Like many of the New Right's concepts, its concept of "common good" is vague, but it is essentially a pale paraphrase of voelkisch [folk] totalitarianism. Today it includes "organic popular democracy"--a concept filched from ecologists who have long written of "organic growth." It has still another ideological kinship with spiritualism. Among the new myths that the Right is creating is the myth that for two thousand years the "Volk-concept" has been distorted by concepts of "equality, rationalism, and an elevation of the unaffiliated individual." But judging from the Right's own contradictory notions, a real Volk venerates hierarchy, antirationalism, and an organic community. Accordingly, it is expressly fascist. The antirationalism of the New Right and of countless spiritualistic movements requires a clear leftist interpretation of the Enlightenment.

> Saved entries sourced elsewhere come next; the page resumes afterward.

{"formula": "BaPdAg2Ga4", "sg": "R-3m", "xc": "DFT-HSE06", "electronic density of states near the Fermi level (within about 0.4 eV) [states/eV per atom]": 0.345}
{"formula": "YAuBi2", "sg": "P4/mmm", "case": "neutral Au-on-Bi antisite, 32-atom cell", "xc": "r2SCAN+rVV10", "electronic density of states near the Fermi level (within about 0.4 eV) [states/eV per atom]": 0.422}
{"formula": "Fe7Ti", "sg": "Im-3m, cubic", "xc": "DFT-PBEsol", "remark": "doubtful", "electronic density of states near the Fermi level (within about 0.4 eV) [states/eV per atom]": 0.817, "spin polarisation near the Fermi level [%]": 21.69, "highest spin magnetic moment among all atomic sites [μ_B]": 2.175}
{"formula": "FeGe3Mn4", "sg": "P-31m, trigonal", "xc": "DFT-HSE06", "electronic density of states near the Fermi level (within about 0.4 eV) [states/eV per atom]": 0.292, "spin polarisation near the Fermi level [%]": -21.43, "highest spin magnetic moment among all atomic sites [μ_B]": 3.804}
{"formula": "gamma-VH2", "sg": "Fm-3m", "xc": "TM", "electronic density of states near the Fermi level (within about 0.4 eV) [states/eV per atom]": 0.538}
{"formula": "Au6BaSi8", "sg": "R-3, rhombohedral", "xc": "HISS", "electronic density of states near the Fermi level (within about 0.4 eV) [states/eV per atom]": 0.272}
{"formula": "GeLaNNi", "sg": "P4/nmm, tetragonal", "case": "neutral Ni on the Ge site (Ni_Ge), cell size N_atoms = 32", "xc": "r2SCAN+rVV10", "electronic density of states near the Fermi level (within about 0.4 eV) [states/eV per atom]": 0.464}
{"formula": "Ta3Nb3W2C4", "sg": "P3m1", "case": "neutral Ta vacancy (site 2 of 3), 48-atom cell", "xc": "DFT-PBEsol", "electronic density of states near the Fermi level (within about 0.4 eV) [states/eV per atom]": 0.441}
{"formula": "WC-type HfS", "xc": "v2-sregTM", "electronic density of states near the Fermi level (within about 0.4 eV) [states/eV per atom]": 0.111}
{"formula": "ZrNbW4", "sg": "F-43m", "case": "Hf substituting for W, 1 in 16", "xc": "SCAN", "electronic density of states near the Fermi level (within about 0.4 eV) [states/eV per atom]": 0.483}
{"formula": "Sr2CaAu2", "sg": "P4/mbm", "xc": "DFT-HSE06", "electronic density of states near the Fermi level (within about 0.4 eV) [states/eV per atom]": 0.492}
{"formula": "Nb3CN2", "sg": "R32", "case": "Hf substituting for Nb (site 1 of 2), 1 in 24", "xc": "DFT-HSE06", "electronic density of states near the Fermi level (within about 0.4 eV) [states/eV per atom]": 0.286}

But polite society still frowns upon the word "fascist," so in the New Right's lexicon, "aristocratic" is used in its place. The New Right's methodology becomes clearer in such passages as this: "The aristocracy creates its own law out of itself," writes Benoist. "It creates order because [the aristocracy] is order. Yes, might makes right. . . Aristocracy, when it intervenes as a political class, creates . . . not only an administrative apparatus but also a cultural, bourgeois apparatus (Gramsci). . . . In the long run an aristocracy must be capable of giving meaning to words."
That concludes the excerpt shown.